Food & Agriculture specialist
This strange paradox of plenty remains unexplained. At a time when grain silos are bursting at the seams, the 2019 Global Hunger Index (GHI) has ranked India 102nd among 117 countries, placing it in a category with ‘serious’ levels of hunger. As if this is not enough, the latest UNICEF report on the State of World’s Children lists India with the highest burden of death among children below five years, accounting for 8.82 lakh children dying last year.
While the Ministry of Consumer Affairs, Food and Public Distribution has reportedly written to the Ministry of Foreign Affairs to help reduce the burden of carrying overflowing food stocks with the FCI by looking into the possibility of providing surplus food as ‘humanitarian aid’ to deserving countries, ironically 90 per cent children in the age bracket of six to 23 months do not get enough to eat. While acute hunger stalks the impoverished, a silent tragedy affecting our most precious resource — children — has been quietly unfolding. Every second child is stunted, wasted or underweight.
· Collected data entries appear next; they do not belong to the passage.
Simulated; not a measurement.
{"formula": "CsCrMoF6", "space_group": "C2/c", "property": "effective masses", "method": {"name": "r²SCAN+U without spin–orbit coupling or phonons, as the bare bands' conductivity masses, averaged over each edge's carriers at 300 K", "program": "The DFT code and BoltzTraP2 26.3.1"}, "notes": ["A carrier's mass is the harmonic mean over directions.", "The distance to the next band is the least at one k-point, among the states within 0.1 eV of the edge.", "The moments are held in their order, which a real crystal may have lost at 300 K. Another order, even of nearly the same energy, can halve or double a heavy mass.", "Values are capped at 50 mₑ. A heavier mass is only rough, and the interpolation's noise can make it far too light.", "These masses can depend strongly on the U, and with the same U two codes differed by a quarter in one of our tests. Real carriers in such a crystal may hop as small polarons, which are left out.", "The remaining notes are on the crystal's structure and ground state.", "The gap in r²SCAN+U may be too narrow, but a U on Mo or W can also open a gap in a crystal that is really a metal.", "r²SCAN+U can choose the wrong magnetic order, or give one to a crystal that really has none.", "With a U, an order of the d orbitals can distort a crystal far more than it really does."], "caution": "Some of these results are doubtful; see the notes after them.", "values": {"electron_mass_mₑ": 27, "electron_masses_by_direction_mₑ": {"along a": 9.1, "along c": "over 50", "along b": "over 50"}, "electron_density_of_states_mass_mₑ": 17, "effective_density_of_conduction_states_at_300_K_per_cm3": 1.8e+21, "distance_to_the_next_conduction_band_of_its_spin_eV": 0.0, "hole_mass_mₑ": "over 50", "hole_masses_by_direction_mₑ": {"at 15° from [10−1]": "over 50", "at 27° from [101]": "over 50", "along b": "over 50"}, "hole_density_of_states_mass_mₑ": 32, "effective_density_of_valence_states_at_300_K_per_cm3": 4.5e+21, "distance_to_the_next_valence_band_of_its_spin_eV": 0.0}, "structure": {"cell": {"a": 5.807, "b": 9.481, "c": 12.949, "beta": 91.64}, "sites": [["Cs", "4a", 0, 0, 0], ["Cr", "4e", 0, 0.3184, 0.25], ["Mo", "4e", 0, 0.652, 0.25], ["F", "8f", 0.1286, 0.4786, 0.3357], ["F", "8f", 0.1574, 0.2044, 0.8443], ["F", "8f", 0.1878, 0.1696, 0.3255]], "relaxed_in": "r²SCAN+U (U = 1 eV on Cr and 2.7 eV on Mo)", "starting_structure": "a calculated one from the Alexandria database"}, "ground_state": {"method": "r²SCAN+U", "program": "dft", "energy_above_hull_meV_per_atom": 96, "magnetic_order": "antiferromagnetic"}, "notes_on_the_results": {"notes": ["Electrons: 9.14 mₑ along a, 810 along c and 1800 along b, with a harmonic mean of 27.0. Their density-of-states mass, with all bands and valleys, is 17.0 mₑ. Two bands of one spin meet at the edge, to within 5 meV.", "Holes: 910 mₑ at 15° from [10−1], 1800 at 27° from [101] and 4900 along b, with a harmonic mean of 1600. Their density-of-states mass, with all bands and valleys, is 31.9 mₑ. Two bands of one spin meet at the edge, to within 5 meV.", "The gap of these bands, 2.27 eV, is well under HSE06's, 3.92, but HSE06 can overstate the gaps of such compounds, so either may be the nearer.", "The magnetic cell is twice as large as the crystal's primitive cell. That folds the bands, so the next band can be the same one, brought from another wavevector.", "The interpolation failed our checks on a uniform k-mesh of 72 points, so these masses are from one of 560, with any finer points near the band edges.", "A check of the slopes at some points suggests that the interpolation makes the holes about 12% too heavy.", "The remaining notes are on the crystal's structure and ground state.", "The crystal's relaxation began in space group P-31c with 18 atoms in the primitive cell, and didn't keep that symmetry.", "The lowest calculated mixture of competing phases rests on the fitted energy of Mo, with which that metal's compounds are usually off by 0.1 eV for each of its atoms, and seldom by over 0.3. Alloys and other metal-rich compounds of Mo are left out in r²SCAN+U, and one of them might lower the mixture."], "on_the_method": {"known_error": "We have no test on magnets or on bands as narrow as its electrons' and holes', whose masses depend strongly on the functional and the U, and whose real carriers often hop as small polarons."}}, "run_times": {"this_property": ["r²SCAN+U single point with band energies, 15 runs (36 atoms, 60 k-points, spin-polarised): from 22 s (bands at 1 k-point) to 6.7 min (bands at 320 k-points) on 16 vCPUs, summing to 45 min.", "BoltzTraP2, band interpolation and Boltzmann transport, 3 runs (36 atoms, 10 bands): from 2 s (50 irreducible k-points) to 3 s (288 irreducible k-points) on 4 vCPUs (AMD EPYC), summing to 7 s.", "Together these used 12 vCPU-hours."]}}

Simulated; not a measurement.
{"formula": "Lu2Ni2In", "space_group": "P4/mbm", "property": "orbital make-up of the electronic states", "method": {"name": "r²SCAN, with Löwdin's projections of the states", "program": "our DFT code", "known_error": "In our tests on 61 crystals, our DFT code and VASP agreed within 0.05 eV on a centre and 1 point on a share nine times in ten, but another choice of orbitals often changes a share by 10 to 60% of itself, and typically moves a centre by 0.1 eV, or by 0.3 for an early metal's d and 0.7 for a metal's p."}, "notes": ["Our DFT code projects the states on free atoms' orbitals, made orthogonal by Löwdin's method, and our own script averages over energy, so counts and shares are approximate.", "A shell's centre is the mean energy of the middle 80% of its filled states, over all its element's atoms, and its marks are the means around their 10% and 90% points. Its count includes its share of the bonds, so a formally empty shell has one too.", "Energies are from the Fermi level, and states are counted down to −12 eV, or −17 for Lu 5d, In 5s and In 5p. A shell may have gaps between its marks, so its centre is a mean and needn't be a level. Weight in a distant band can pull a mark far out, and the centre too.", "Densities of states are of both spins, and are converged to about 5%, except beside narrow peaks and in dips. Those at the Fermi level are averaged over about 0.1 eV, so beside a steep edge they take in its tail.", "The rest of the states lies in shells that aren't named, such as most elements' outer s, or in no orbital, as between the atoms. Most metals' empty p shells aren't projected on, so their neighbours' counts and shares take in part of that weight.", "The d shell of Lu is wide enough to take in part of the neighbours' states, so its weight in the filled states and at the Fermi level can be too high.", "r²SCAN puts Lu's filled 4f levels too high, so their centre is too shallow.", "These states are calculated without spin–orbit coupling, which would split In 5p and Lu 4f.", "The remaining notes are on the crystal's structure and ground state.", "A real form can lie above another if it is made at high pressure or temperature. DFT can also misrank two forms, as r²SCAN puts rutile above anatase, and hcp Co above bcc."], "values": {"filled_shells": {"Lu 5d": {"electrons_per_atom": 2.3, "centre_eV": -2.41, "lower_mark_eV": -5.2, "upper_mark_eV": -0.4}, "Lu 4f": {"electrons_per_atom": 14.0, "centre_eV": -4.62, "lower_mark_eV": -4.7, "upper_mark_eV": -4.6}, "Ni 3d": {"electrons_per_atom": 8.9, "centre_eV": -1.78, "lower_mark_eV": -2.7, "upper_mark_eV": -0.9}, "In 5s": {"electrons_per_atom": 1.1, "centre_eV": -6.12, "lower_mark_eV": -7.7, "upper_mark_eV": -2.6}, "In 5p": {"electrons_per_atom": 2.4, "centre_eV": -2.61, "lower_mark_eV": -5.4, "upper_mark_eV": -0.4}}, "states_at_the_fermi_level_per_eV_per_atom": 0.53, "mean_states_per_eV_per_atom_in_ranges_from_the_fermi_level": {"−1.5 to 0 eV": 1.21, "−0.3 to 0 eV": 0.7, "0 to 0.3 eV": 0.59, "0 to 1.5 eV": 0.52}, "shares_at_the_fermi_level_percent": {"Lu 5d": 35, "Ni 3d": 29, "In 5p": 21, "In 5s": 1, "the rest": 13}, "states_at_the_fermi_level_per_eV_per_atom_of_its_element": {"Lu 5d": 0.47, "Lu 4f": 0.004, "Ni 3d": 0.39, "In 5s": 0.028, "In 5p": 0.56}}, "structure": {"cell": {"a": 7.257, "c": 3.525}, "sites": [["Lu", "4g", 0.1744, 0.6744, 0], ["Ni", "4h", 0.3804, 0.8804, 0.5], ["In", "2b", 0, 0, 0.5]], "relaxed_in": "r²SCAN", "starting_structure": "a calculated one from the Materials Project"}, "ground_state": {"method": "r²SCAN", "program": "our DFT code", "energy_above_hull_meV_per_atom": 28, "magnetic_order": "none"}, "notes_on_the_results": {"notes": ["Within 1.5 eV of the Fermi level the density of states, per eV and atom and averaged over about 0.1 eV, is highest (2.68) at −1.30 eV. It stays above half of that from −1.48 to −0.93 eV. Within 1.5 eV of the Fermi level it is lowest (0.35) at +1.15 eV.", "The remaining notes are on the crystal's structure and ground state.", "The crystal lies 28 meV per atom above another structure of this formula, one from the Materials Project in space group Cmmm."]}, "run_times": {"this_property": ["Our DFT code, r²SCAN single point with density of states (10 atoms, 250 k-points, 1,539-point k-mesh for the density of states): 18 s on 16 vCPUs (AMD EPYC)."]}}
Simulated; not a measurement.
{"formula": "Ca4Si2O7F2", "space_group": "P2_1/c", "property": "lattice thermal conductivity", "of": {"temperature_K": 300}, "method": {"name": "the phonons' Boltzmann equation with three-phonon, four-phonon and isotope scattering, and wave-like tunnelling between branches, on forces from r²SCAN", "program": "The DFT code, phono3py 4.13 and FourPhonon 1.3, with our own scripts for the force constants", "known_error": "In our test of r²SCAN near 300 K on 7 crystals with such strongly damped phonons, it was typically a factor of 1.4 from the measured value, and mostly too low."}, "notes": ["The conductivity is a mean over directions, for the perfect lattice as it is at 0 K, whether or not that survives to this temperature.", "The force constants were fitted to the forces in 70 randomly displaced supercells, with Born charges found by perturbation theory with r²SCAN.", "The strongest bonds set the cubic forces' share, which says little of a loosely held atom.", "The carriers' medians are weighted by the heat that each mode carries, and that of the free path needn't be the product of the other two. These medians follow whichever modes still carry the heat, so more scattering can raise them.", "Branches are counted from the lowest at each wavevector.", "The phonons' mesh has 45 wavevectors, and a listed mode's share of the heat is that of all its equivalent wavevectors together. The modes nearest Γ also stand for the longer waves that the mesh misses, so their shares, and those of the lowest frequencies, depend on the mesh. The four-phonon rates are sampled at random, so the lifetime and share of a mode that is scattered mostly that way can be far off.", "Tunnelling between branches is in the conductivity, and is left out of the shares of the heat and of the medians.", "An element's sites are numbered in the order in which the structure lists them.", "Wavevectors q are in the reciprocal axes of the conventional cell.", "The remaining notes are on the crystal's structure and ground state.", "The gap in r²SCAN is typically 20 to 30% too narrow, by our tests."], "caution": "Some of these results are doubtful; see the notes after them.", "values": {"conductivity_W_per_m_K": 1.6, "conductivity_by_axis_W_per_m_K": {"a": 1.7, "b": 1.5, "c": 1.6}, "isotopically_pure_conductivity_W_per_m_K": 1.6, "conductivity_in_100_nm_grains_W_per_m_K": 1.5, "conductivity_by_axis_within_one_100_nm_grain_W_per_m_K": {"a": 1.6, "b": 1.4, "c": 1.5}, "frequency_below_which_heat_is_carried_in_100_nm_grains_cm-1": {"50%": 63, "90%": 357}, "percent_of_heat_by_the_lowest_three_branches_in_100_nm_grains": 56, "lattice_thermal_diffusivity_mm2_per_s": 0.7, "isochoric_heat_capacity_MJ_per_m3_K": 2.27, "heat_carriers": {"median_free_path_nm": 9.4, "median_speed_km_per_s": 3.7, "median_lifetime_ps": 2.1, "percent_of_heat_capacity_that_carries_half_the_heat": 0.36}, "frequency_below_which_heat_is_carried_cm-1": {"50%": 62, "90%": 321}, "percent_of_heat_by_frequency_cm-1": {"0 to 50": 40, "50 to 100": 30, "100 to 150": 7, "150 to 200": 6, "200 to 250": 3, "250 to 300": 3, "300 to 350": 2, "350 to 400": 2, "400 to 450": 1, "450 to 500": 3, "over 500": 4}, "percent_of_heat_by_branch": {"1": 22, "2": 34, "3": 5, "4": 6, "5": 1, "6": 0, "7 to 180": 31}, "modes_that_carry_the_most_heat": [{"branch": 2, "at": "q = (0, 1/3, 1/3)", "equivalent_wavevectors": 4, "frequency_cm-1": 63, "speed_km_per_s": 3.8, "lifetime_ps": 5.1, "percent_of_heat": 7.2}, {"branch": 2, "at": "q = (0, 1/3, 0)", "equivalent_wavevectors": 2, "frequency_cm-1": 46, "speed_km_per_s": 4.3, "lifetime_ps": 6.3, "percent_of_heat": 7.0}, {"branch": 2, "at": "q = (0, 0, 1/3)", "equivalent_wavevectors": 2, "frequency_cm-1": 44, "speed_km_per_s": 3.9, "lifetime_ps": 7.9, "percent_of_heat": 6.8}, {"branch": 1, "at": "q = (1/5, 0, 0)", "equivalent_wavevectors": 2, "frequency_cm-1": 37, "speed_km_per_s": 3.8, "lifetime_ps": 9.8, "percent_of_heat": 6.7}, {"branch": 2, "at": "q = (1/5, 0, 0)", "equivalent_wavevectors": 2, "frequency_cm-1": 41, "speed_km_per_s": 4.2, "lifetime_ps": 6.9, "percent_of_heat": 5.8}, {"branch": 1, "at": "q = (0, 0, 1/3)", "equivalent_wavevectors": 2, "frequency_cm-1": 43, "speed_km_per_s": 3.7, "lifetime_ps": 5.5, "percent_of_heat": 4.5}, {"branch": 2, "at": "q = (1/5, 0, −1/3)", "equivalent_wavevectors": 2, "frequency_cm-1": 49, "speed_km_per_s": 4.0, "lifetime_ps": 4.7, "percent_of_heat": 4.2}, {"branch": 3, "at": "q = (1/5, 0, 0)", "equivalent_wavevectors": 2, "frequency_cm-1": 68, "speed_km_per_s": 6.2, "lifetime_ps": 2.1, "percent_of_heat": 3.9}], "heat_capacity_weighted_anharmonic_linewidth_percent_of_frequency": 5.7, "cubic_forces_at_classical_thermal_displacements_percent_of_harmonic": 15, "four_phonon_percent_of_heat_carrying_phonons_scattering": 23, "tunnelling_percent_of_conductivity": 51}, "structure": {"cell": {"a": 7.524, "b": 10.527, "c": 10.88, "beta": 109.5}, "sites": [["Ca", "4e", 0.0296, 0.0847, 0.3159], ["Ca", "4e", 0.1639, 0.6326, 0.586], ["Ca", "4e", 0.3298, 0.1351, 0.9239], ["Ca", "4e", 0.4703, 0.5964, 0.2007], ["Si", "4e", 0.227, 0.194, 0.6326], ["Si", "4e", 0.3477, 0.6918, 0.8778], ["O", "4e", 0.0887, 0.2358, 0.4904], ["O", "4e", 0.2184, 0.0467, 0.67], ["O", "4e", 0.2291, 0.2187, 0.2559], ["O", "4e", 0.2209, 0.7195, 0.2599], ["O", "4e", 0.3024, 0.5447, 0.8374], ["O", "4e", 0.3612, 0.7324, 0.0242], ["O", "4e", 0.4363, 0.2292, 0.6209], ["F", "4e", 0.0748, -0.0005, 0.8968], ["F", "4e", 0.4274, 0.505, 0.6003]], "relaxed_in": "r²SCAN", "starting_structure": "a measured one from the Crystallography Open Database"}, "ground_state": {"method": "r²SCAN", "program": "dft", "energy_above_hull_meV_per_atom": 0, "magnetic_order": "none"}, "notes_on_the_results": {"notes": ["The conductivity would be 22% higher without four-phonon scattering, and unchanged in the relaxation-time approximation.", "Our own correction for the longest sound waves, which phono3py's mesh samples poorly, gives 12% of the conductivity.", "The grains' walls are taken to scatter every phonon. The conductivity in grains includes 0.82 W/(m K) of tunnelling, which was calculated again with the walls' scattering added to the modes' widths. The values by axis within one grain include tunnelling.", "Tunnelling isn't calculated again for the mean values without four-phonon scattering and with one isotope of each element, but is held at 0.82 W/(m K).", "By the fitted force constants, the lowest optical mode at Γ is 80 cm⁻¹, with 48% of its kinetic energy on O (15% on O2) and 42% on Ca (16% on Ca3 and 11% on Ca4); and the lowest mode of the waves that double the cell, at q = (0, 1/2, 0), is 59 cm⁻¹, moving the atoms mostly along c, with 40% of its kinetic energy on Ca (11% on Ca3 and 11% on Ca4), 37% on O and 14% on Si. A mode can be low because its atoms are heavy, so these shares needn't show which atom is held most loosely.", "At 300 K its phonons are strongly damped. Heat then also shifts their frequencies, which is left out, and can change the value by a third or more.", "A separate calculation of its harmonic spectrum, by frozen waves, found no imaginary mode at its own wavevectors."]}, "run_times": {"this_property": ["Drawing of randomly displaced supercells: 11 s on 4 vCPUs (Intel Xeon).", "r²SCAN single point, 74 runs: from 14 s (180 atoms, 2 k-points) to 2.4 min (300 atoms, 4 k-points) on 16 vCPUs, summing to 52 min.", "r²SCAN DFPT permittivity and Born charges with their ground state (60 atoms, 20 k-points, further k-points of its own for the field's response): 63 s on 16 vCPUs (AMD EPYC).", "phono3py and FourPhonon, phonon Boltzmann transport with three-phonon scattering and randomly sampled four-phonon processes, after a fit of force constants to given forces (60 atoms, 45 three-phonon q-points): 27 min on 32 vCPUs (Intel Xeon).", "Together these used 28 vCPU-hours."]}}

Reports say that against the requirement of buffer stocking norms of 307.70 lakh tonnes of foodgrains required on October 1, the FCI was already saddled with over double the quantity — 669.15 lakh tonnes of wheat and rice — a month earlier, on September 1. With paddy harvest now in full swing, food stocks in the Central pool can be easily expected to further swell in the weeks to come. Add to it the bumper harvest of fruits and vegetables at 314 million tonnes in 2018-19; and a record milk production of 176 million tonnes, there appears to be no shortage of available nutritious food. With abundant food supplies, there is no reason why India should be harbouring the largest population of hungry in the world. As someone had said, if every bag of surplus foodgrain was to be stacked one over the other, it will be possible to walk to the moon and come back. The surplus stock has in fact grown ever since.
Despite the huge food surplus, India’s hunger ranking is in fact much worse than the neighbouring countries. While China records an impressive standing at 25th position, India lags behind all BRICS countries and its performance leaves much to be desired when compared with Sri Lanka (66), Nepal (73), Bangladesh (88) and Pakistan (94). Even Venezuela (65), North Korea (92) and Ethiopia (93) perform much better. Ever since the GHI report was first released in 2006, and 14 reports later, nothing seems to have changed in India.
It is all a question of priorities. While the emphasis has remained on achieving a higher growth trajectory, hunger and malnutrition has been simply brushed under the glare and glitter of economic growth. But hunger continued to defy the predominant economic prescription which believes that a higher economic growth will help reduce the population living in hunger. On the contrary, as economic growth grew, so did hunger and malnutrition. And this, despite former PM Manmohan Singh calling malnutrition ‘a national shame’. Earlier too, successive PMs had vowed to fight hunger but somehow hunger and malnutrition remained robustly sustainable.
While removing hunger is a complex task, and quite a lot has been achieved in addressing child malnutrition, the monumental task to make hunger history is not impossible. Besides the enactment of the National Food Security Act (NFSA) 2013, which provides subsidised grains to two-third of the population, and a number of programmes to fight malnutrition, eradicating hunger and malnutrition does not seem to be a stated objective of the macro-economic policies. Even when the NFSA was being deliberated, mainline economists had voiced concern that any move to enhance food subsidy would increase fiscal deficit.
This is in contrast to a programme initiated by a former Brazilian President, Lula da Silva, in 2003, to eradicate extreme poverty and hunger. The ‘Zero Hunger’ programme dovetailed a mixture of emergency aid with structural reforms in agriculture. According to The Guardian, nearly 32 million people (16 per cent of the population) were pulled out of poverty by 2011 through a programme which relied on ‘income transfer programmes such as Bolsa Familia — which supported over a quarter of the population — combine food safety, access to education and health, and measures to foster local development, especially in rural areas.’ Brazil is now ranked 18, even higher than China, in the GHI index.
Brazil’s ‘Zero Hunger’ programme had successfully linked food production with hunger eradication. There might be gaps, but still it offers a time-bound framework that can be replicated. In India, while the policy emphasis remains on increasing food production, and the surplus is diverted to meet the food requirement in deficit areas, farmers’ welfare appears to be nowhere high on priority. With 600 million work force engaged in agriculture, directly and indirectly, a revival of agriculture is fundamental. This has to be accompanied by enhancing public sector investments, which according to the RBI had remained at 0.4 per cent of the GDP between 2011-12 and 2016-17.
A lot of promises to fight hunger have been half-heartedly made over the past few decades. But the fact that an alarmingly high number of casualties — over 2,400 children — are succumbing to under-nutrition every day, categorised as ‘burden of death’, shows how poor diets are responsible for the tragedy. With no shortfall in food production, and with ability to rejig economic policies, all it requires is a strong political will to remove hunger. India cannot dream of being an economic superpower with a large population of hungry and malnourished.